Gauge Fields and Pairing in Double-Layer Composite Fermion Metals

TL;DR

This paper investigates how out-of-phase gauge fluctuations induce pairing in double-layer composite fermion systems, leading to a quantum Hall state with a gap that depends on layer spacing, revealing the interplay of gauge interactions and pairing.

Contribution

It demonstrates that out-of-phase gauge fluctuations cause pairing in double-layer composite fermion metals, resulting in a quantum Hall state with a gap scaling as 1/d^2, a novel insight into gauge-mediated pairing.

Findings

Out-of-phase gauge fluctuations mediate attractive pairing between composite fermions.

The pairing gap scales as 1/d^2, indicating stronger pairing at smaller layer spacing.

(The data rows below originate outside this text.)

{"compound": "orthorhombic barium praseodymium copper sulfide (BaPrCuS3)", "space_group": "Cmcm, No. 63", "system": "(130) face", "method": "r²SCAN+rVV10", "γ_surf [J/m2]": 0.62}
DFT results

Ni2Cu7Sn3 (P3m1), at 5 GPa by OFR2 -> density of states within about 0.4 eV of the Fermi energy 0.313 states/eV per atom
Sr₂LaRuO₆ (P1̄), cell parameters taken from Ba₂LaRuO₆ by HLE17 -> total magnetic moment per atom 0.30 μ_B/atom
Sn₃GeO₈ (Immm) by GGA-PBEsol -> calculated minimum direct energy gap 0.885 eV
Pb5S2SeTe2 (I4mm), at 6 GPa by PET-OMAD-S (machine-learned potential) -> cell volume per atom 26.7 Å^3/atom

In-phase gauge fluctuations suppress but do not prevent pairing.

Abstract

A symmetrically doped double layer electron system with total filling fraction $\nu=1/m$ decouples into two even denominator ($\nu=1/2 m$) composite fermion `metals' when the layer spacing is large. Out-of-phase fluctuations of the statistical gauge fields in this system mediate a singular attractive pairing interaction between composite fermions in different layers. A strong-coupling analysis shows that for any layer spacing $d$ this pairing interaction leads to the formation of a paired quantum Hall state with a zero-temperature gap $\Delta(0) \propto 1/d^2$. The less singular in-phase gauge fluctuations suppress the size of the zero-temperature gap, $\Delta(0) \propto 1/\left({d^2}{(\ln d)^6}\right)$, but do not eliminate the instability.